Chapter 1 - Reliable, Maintainable and Scalable Applications Flashcards
(33 cards)
What would we use typically to store data so that one application or another can find it again later?
A database
What would we typically use to remember the result of an expensive operation so we could speed up reads?
A cache
What would we build to allow efficient searching by keyword or filtering
A search index
What would we use (one example) to send a message to another process in a way that allows that message to be processed asynchronously
Sream processing
What kind of processing would typically describe periodically crunching large amounts of accumulated data?
Batch processing
Does a one size fits all approach typically work well today when designing applications
It depends but in generally no. There are many different types of databases, search index and caching tools and knowing which ones to choose and how to combine them is critical when designing most modern applications today.
When you combine several tools in a service and hide the details behind a common Application Programming Interface, what have you done?
You’ve essentially created your own special purpose data system from smaller more general purpose components. You need to think pretty hard about the guarantees it can make and then tradeoffs of how you combine these tools.
Sum up the meaning of ‘Reliability’
The system should continue to work correctly (performing the correct function at the desired level of performance) even in the face of adversity (hardware or software faults, and even human error).
Sum up the meaning of ‘Scalability’
As the system grows (in data volume, traffic volume, or complexity), there should be reasonable ways of dealing with that growth.
Sum up the meaning of ‘Maintainability’
Over time, many different people will work on the system (engineering and operations, both maintaining current behaviour and adapting the system to new use cases), and they should all be able to work on it productively.
Give 4 reasonable expectations of Reliability
The application performs the function that the user expected.
It can tolerate the user making mistakes or using the software in unexpected ways.
Its performance is good enough for the required use case, under the expected load and data volume.
The system prevents any unauthorised access and abuse.
Is it a reasonable expectation to make a system fault tolerant of every eventuality.
No, there are some faults which a system could never be expected to recover from reasonably. If the world ended, you would have to host the system in space. We have to think about the types of faults we want our system to tolerate.

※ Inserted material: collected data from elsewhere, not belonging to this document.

O -1.521 -13.466 2.515
O 1.13 -12.8 2.613
Sr 2.95 -14.834 2.828
Sr -0.583 -10.728 2.845
Sc -0.279 -6.963 3.185
Sr -3.772 -8.457 3.3
Sr 0.565 -3.008 3.271
O -0.518 -19.466 3.373
Sr -2.932 -15.778 3.437
O -4.559 -10.896 3.441
Sr 2.973 -9.466 3.478
B 0.08 -16.135 3.575
O 4.807 -11.635 3.569
O 1.33 -16.585 3.781
B -1.863 -13.234 3.842
B 1.411 -12.537 3.947
O -3.114 -13.58 4.307
O 0.976 -8.2 4.312
O 0.674 -5.374 4.319
O 1.587 -11.249 4.355
O -1.834 -7.242 4.383
Al -0.032 -20.924 4.582
O -0.676 -15.539 4.571
O 4.629 -14.628 4.685
O -0.998 -12.572 4.691
O -1.752 -9.599 4.743
O 1.694 -13.617 4.77
O -2.922 -17.697 4.85
B -1.571 -8.347 5.229
B 1.822 -7.587 5.237
B -0.393 -4.988 5.174
O 0.413 -22.458 5.541
O -1.57 -20.462 5.538
O 1.085 -19.724 5.472
Sr -0.616 -17.799 5.796
Sr 3.647 -12.487 5.833
Sr -3.07 -11.497 5.778
Sc -0.001 -13.946 5.985
Sr 3.093 -16.306 6.283
Sr 0.483 -10.064 6.32
Sr -3.741 -15.35 6.528
O -1.226 -8.092 6.52
O 1.457 -7.426 6.536
O -0.364 -5.381 6.489
B -1.969 -20.269 6.837
B 1.447 -19.482 6.783
B 0.459 -22.814 6.873
O 1.646 -18.2 7.206
O 1.089 -15.216 7.275
O -1.666 -14.179 7.302
O 0.573 -12.372 7.303
O 2.846 -10.286 7.282
O -4.559 -13.185 7.36
Al -0.054 -6.993 7.521
O 1.658 -20.562 7.644
O -0.581 -22.45 7.71
O -1.137 -19.508 7.673
O -1.688 -16.529 7.733
O 3.143 -14.054 7.776
O -1.467 -11.186 7.756
B 1.904 -14.498 8.149
B -1.452 -15.249 8.168
B -0.451 -12.007 8.169
O 4.45 -16.946 8.48
O 0.33 -8.57 8.526
O -4.895 -16.303 8.553
Sr 3.609 -19.447 8.723
Sr -3.14 -18.431 8.704
Sr -0.548 -24.765 8.768
Sc -0.049 -20.758 8.851
Sr 0.559 -16.983 9.165
Sr 2.303 -11.836 9.207
Sr -2.897 -12.834 9.259
O -1.143 -15.015 9.492
O 1.528 -14.366 9.474
O -0.364 -12.347 9.512
B 4.125 -16.865 9.803
B -4.484 -16.037 9.832
B 0.396 -8.986 9.826
O -1.591 -21.416 10.057
O 2.902 -17.31 10.24
O -4.219 -14.759 10.229
O 0.606 -19.287 10.296
O 1.428 -9.743 10.302
Al 0.004 -13.916 10.492
O 0.673 -22.091 10.565
O -1.489 -18.177 10.634
O 2.89 -21.149 10.738
O -4.25 -17.103 10.705
O 4.963 -16.179 10.679
O -0.661 -8.64 10.691
B -0.826 -22.119 10.977
B -0.407 -18.831 11.117
O -1.174 -23.585 11.253
B 1.711 -21.44 11.312
O 0.405 -15.519 11.529
Sr 2.874 -15.064 11.457
O -1.472 -13.448 11.583
O 1.222 -12.855 11.554
Sr -2.179 -16.014 11.741
Sr -0.579 -10.919 11.784
Sc 0.122 -7.083 11.807

Al in place of one O atom (Al5B24O71Sc4Sr24, charge -1), loosely relaxed in r2SCAN:
128
Lattice="-6.0199 -10.4267 0 6.0199 -10.4267 0 0 -6.9512 12.0021" pbc="T T T"
Sc 5.958 -10.489 0.011
Sr 2.323 -11.891 0.218
Sr 0.715 -16.868 0.254
Sr -2.957 -12.868 0.289
O 1.551 -14.327 0.424
O -1.137 -14.994 0.484
O -0.372 -12.342 0.467
B 0.431 -8.898 0.838
B 1.418 -5.599 0.824
B -1.891 -6.385 0.855
O -4.997 -11.852 1.25
O 4.277 -10.848 1.276
O 1.439 -9.72 1.257
O -3.09 -6.86 1.311
O 1.606 -4.314 1.259
O -4.761 -9.491 1.392
Al 0.01 -13.884 1.516
O 4.359 -13.182 1.719
O -2.819 -10.801 1.704
O -0.597 -8.546 1.713
O 1.605 -6.667 1.686
O -1.062 -5.667 1.705
B 0.214 -19.174 1.904
B -4.198 -10.895 2.027
B 4.513 -11.898 2.145
Al -1.041 -17.835 2.4
O 0.537 -15.302 2.538
O 1.189 -12.713 2.51
O -1.532 -13.456 2.571
Sr -0.605 -10.852 2.722
Sr 2.965 -14.946 2.789
Sr -2.786 -15.679 2.987
Sc 0.001 -6.966 2.989
O -0.375 -19.541 3.23
Sr 3.068 -9.566 3.228
Sr 0.575 -2.966 3.241
O -4.492 -10.921 3.449
Sr -3.652 -8.307 3.367
O 4.784 -11.64 3.486
B 0.405 -15.846 3.8
B 1.463 -12.509 3.85
B -1.871 -13.247 3.89
O 1.448 -16.594 4.347
O 1.635 -11.236 4.322
O 1.128 -8.235 4.284
O -1.637 -7.188 4.313
O 0.642 -5.324 4.27
Al 0.001 -20.889 4.444
O -3.102 -13.648 4.369
O -0.604 -15.393 4.685
O 4.592 -14.608 4.726
O 1.692 -13.58 4.708
O -1.036 -12.519 4.727
O -1.663 -9.551 4.706
O -2.932 -17.385 4.85
B -0.411 -4.993 5.135
B -1.451 -8.281 5.159
B 1.9 -7.521 5.195
O 0.355 -22.403 5.534
O -1.545 -20.362 5.466
O 1.114 -19.711 5.484
Sr -0.58 -17.7 5.725
Sr 3.654 -12.44 5.749
Sr -3.111 -11.418 5.712
Sc 0.014 -13.888 5.976
Sr 0.554 -10.006 6.249
Sr 3.082 -16.308 6.256
Sr -3.691 -15.342 6.354
O -1.183 -8.053 6.487
O 1.497 -7.445 6.514
O -0.347 -5.391 6.458
B -1.907 -20.239 6.799
B 1.415 -19.469 6.814
B 0.427 -22.783 6.86
O 2.911 -10.299 7.243
O 1.634 -18.191 7.253
O 1.069 -15.197 7.288
O -1.666 -14.174 7.293
O -4.581 -13.162 7.303
O 0.603 -12.293 7.304
Al -0.022 -6.952 7.506
O -0.618 -22.441 7.716
O 1.63 -20.548 7.671
O -1.087 -19.531 7.672
O -1.68 -16.532 7.726
O 3.11 -14.023 7.73
O -1.465 -11.144 7.708
B -0.45 -11.954 8.148
B -1.462 -15.248 8.153
B 1.89 -14.483 8.155
O 4.441 -16.916 8.484
O -4.89 -16.248 8.52
O 0.351 -8.512 8.518
Sr 3.631 -19.401 8.713
Sr -3.106 -18.432 8.747
Sr -0.582 -24.737 8.782
Sc -0.026 -20.841 8.982
Sr 0.538 -16.963 9.249
Sr -2.923 -12.87 9.254
Sr 2.352 -11.877 9.266
O -1.175 -15.008 9.479
O 1.525 -14.355 9.478
O -0.4 -12.344 9.473
B 4.077 -16.798 9.814
B 0.418 -8.905 9.84
B -4.583 -16.046 9.856
O 1.088 -22.138 10.24
O 2.865 -17.274 10.238
O -1.672 -21.144 10.288
O 0.564 -19.266 10.269
O -4.371 -14.77 10.317
O 1.432 -9.723 10.258
Al -0.027 -13.907 10.5
O -1.663 -23.493 10.743
O 3.122 -20.957 10.665
O -1.477 -18.104 10.712
O -4.383 -17.147 10.666
O 4.902 -16.096 10.67
O -0.635 -8.566 10.682
B 1.909 -21.409 11.102
B -0.469 -18.92 11.145
B -1.454 -22.208 11.172
O 0.36 -15.463 11.518
O -1.563 -13.455 11.521
O 1.148 -12.795 11.497
Sr 2.916 -14.943 11.729
Sr -2.451 -16 11.838
Sr -0.575 -10.831 11.75

Al in place of one O atom (Al5B24O71Sc4Sr24, charge -3), loosely relaxed in r2SCAN:
128
Lattice="-6.0199 -10.4267 0 6.0199 -10.4267 0 0 -6.9512 12.0021" pbc="T T T"
Sr 0.55 -16.976 0.268
Sr 2.408 -11.89 0.339
Sr -2.881 -12.93 0.352
O -1.118 -15.037 0.461
O 1.555 -14.368 0.489
O -0.325 -12.349 0.484
B 0.389 -8.917 0.849
B -1.935 -6.42 0.838
B 1.45 -5.635 0.851
O 4.155 -10.538 1.245
O 0.6 -19.28 1.327
O 1.387 -9.731 1.298
O -3.148 -6.879 1.274
O 1.642 -4.352 1.266
Al 0.002 -13.912 1.542
O 4.405 -12.976 1.64
O -1.411 -18.033 1.734
Al -4.699 -11.168 1.68
O -0.628 -8.524 1.708
O 1.674 -6.693 1.728
O -1.109 -5.687 1.692
B 4.922 -11.609 1.967
O -2.718 -10.559 1.977
B -0.434 -18.881 2.177
O 0.446 -15.49 2.522
O -1.498 -13.527 2.5
O 1.194 -12.804 2.548
Sr 2.976 -14.847 2.682
Sr -2.358 -15.834 2.815
B -3.196 -11.647 2.906
Sr -0.505 -10.846 2.863
Sc -0.009 -6.976 2.983
Sr 3.119 -9.486 3.243
Sr -3.64 -8.443 3.284
Sr 0.588 -3.052 3.291
O -0.364 -19.241 3.511
O 4.842 -11.425 3.466
O -4.466 -10.825 3.553
B -2.215 -12.959 3.653
B 0.495 -15.886 3.844
B 1.465 -12.572 3.882
O 1.505 -16.7 4.277
O -3.131 -13.882 4.335
O 1.671 -11.294 4.339
O 1.079 -8.291 4.277
O -1.666 -7.234 4.298
O 0.537 -5.387 4.257
Al -0.013 -20.852 4.514
O -2.915 -17.506 4.72
O -0.546 -15.558 4.703
O 4.519 -14.613 4.676
O 1.677 -13.654 4.725
O -1.08 -12.569 4.741
O -1.675 -9.576 4.774
B 1.895 -7.554 5.135
B -0.502 -5.017 5.102
B -1.47 -8.293 5.175
O 0.326 -22.418 5.555
O -1.558 -20.37 5.562
O 1.117 -19.723 5.576
Sr -0.586 -17.801 5.749
Sr 3.654 -12.422 5.702
Sr -3.071 -11.492 5.75
Sc -0.119 -13.861 5.899
Sr 3.028 -16.305 6.234
Sr -3.697 -15.329 6.218
Sr 0.536 -10.024 6.277
O -0.453 -5.384 6.425
O -1.182 -8.04 6.497
O 1.509 -7.397 6.452
B 0.418 -22.774 6.879
B -1.929 -20.257 6.884
B 1.439 -19.484 6.888
O 1.652 -18.202 7.319
O 1.029 -15.225 7.288
O -1.724 -14.188 7.293
O -4.591 -13.153 7.315
O 0.567 -12.321 7.313
O 2.88 -10.307 7.305
Al -0.031 -6.913 7.469
O -0.622 -22.412 7.737
O 1.653 -20.558 7.749
O -1.697 -16.549 7.706
O 3.057 -14.002 7.7
O -1.108 -19.539 7.753
O -1.458 -11.122 7.762
B -1.494 -15.265 8.142
B 1.842 -14.491 8.13
B -0.459 -11.968 8.175
O -4.93 -16.132 8.389
O 4.415 -16.913 8.467
O 0.384 -8.463 8.496
Sr -0.642 -24.714 8.721
Sr 3.633 -19.376 8.766
Sr -3.116 -18.398 8.781
Sc -0.015 -20.84 9.031
Sr 0.545 -16.941 9.275
Sr -2.947 -12.869 9.275
Sr 2.335 -11.914 9.278
O -1.199 -15.031 9.469
O 1.505 -14.374 9.471
O -0.407 -12.37 9.496
B -4.597 -15.928 9.719
B 4.05 -16.719 9.786
B 0.427 -8.911 9.807
O -4.446 -14.652 10.208
O 1.42 -9.757 10.212
O 1.062 -22.145 10.304
O -1.679 -21.156 10.288
O 0.587 -19.256 10.284
O 2.876 -17.246 10.258
O -4.362 -17.018 10.489
Al -0.04 -13.942 10.513
O 4.855 -15.925 10.579
O -0.641 -8.59 10.635
O -1.718 -23.502 10.728
O 3.117 -20.993 10.721
O -1.457 -18.105 10.754
B -1.467 -22.228 11.153
B 1.904 -21.44 11.163
B -0.43 -18.909 11.175
O 0.349 -15.498 11.521
O -1.582 -13.505 11.516
O 1.135 -12.847 11.534
Sr 2.931 -15.013 11.826
Sr -0.553 -10.807 11.789
Sc 5.849 -17.383 11.908
Sr -2.549 -16.084 11.872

What’s the difference between a fault and a failure
A fault is one component of the system deviating from expected behaviour whereas a failure is the entire system not performing as expected. We can’t prevent all faults but we can design fault tolerant mechanisms that stop faults from becoming failures.
What are some ways we could deal with hardware faults?
Redundancy of components and infrastructure
Using software systems that can tolerate the loss of an entire machine (Kubernetes for example)
What are some examples of Software faults?
A bug in the software
A runaway process that uses up shared resources (CPU time, memory, disk space, network bandwidth).
Cascading failures (a fault in one component triggers a fault in another component which triggers a fault in another component).
What are some methods of preventing software faults?
Thinking carefully through assumptions and interactions in the system
Testing
Process isolation
Allowing processes to crash and restart
Measuring, monitoring and analysing system behaviour in produciton
How do we minimise the possibility for human error?
Design our systems in a way that minimises the ability of humans to make a mistake and makes it easy for them to do the right thing. If we do make the system too restrictive though people will work around it.
Decouple the places where people make the most mistakes from the places that can cause failures. Sandbox environments that mirror production allow people to play and make mistakes without a huge impact.
Test thoroughly at all levels, unit, integration, end to end tests.
Make it easy and foolproof to recover from human errors (rollback from configuration changes etc), roll out new code gradually, provide tools to recompute data easily if there were errors in the original computation.
Set up detailed monitoring/instrumentation.
Implement good management practices, training and a a good culture.
How important is reliability?
It depends, sometimes we might choose to sacrifice reliability for cost but it is generally very important.
For scalability, how would you measure load on the system?
With pre-defined parameters called load parameters.
The best choice depends on your system and it’s architecture and requirements.
Might be web requests/second, ratio of reads/writes in a database, simultaneous active users in a chat room, hit rate on a cache.
What is the biggest factor for example to consider when looking at Twitter’s load?
Fan out. One tweet has to make it’s way into the timelines of all a user’s followers in order with all the other tweets from other people that they follow.
Each person follows many people and is followed by many people.
Is it preferable for Twitter to do more work at write or read time?
Write time because the number of tweets posted is a number of orders of magnitude less than the number of home timelines requested.
This is why twitter builds a cache for each users home timeline and updates each cash as needed with new tweets.
For a person with 30 million followers, what does Twitters cache’ing approach mean in terms of writes when that person posts a tweet?
30 million writes occur!
Is distribution of followers per user a good load parameter for Twitter?
Yes, it determines how many writes are going to happen and the fanout load.
What would be a good way to think about load and its effect on your system?
- When you increase a load parameter and keep the system resources (CPU, memory, network bandwidth, etc.) unchanged, how is the performance of your system affected?
- When you increase a load parameter, how much do you need to increase the resources if you want to keep performance unchanged?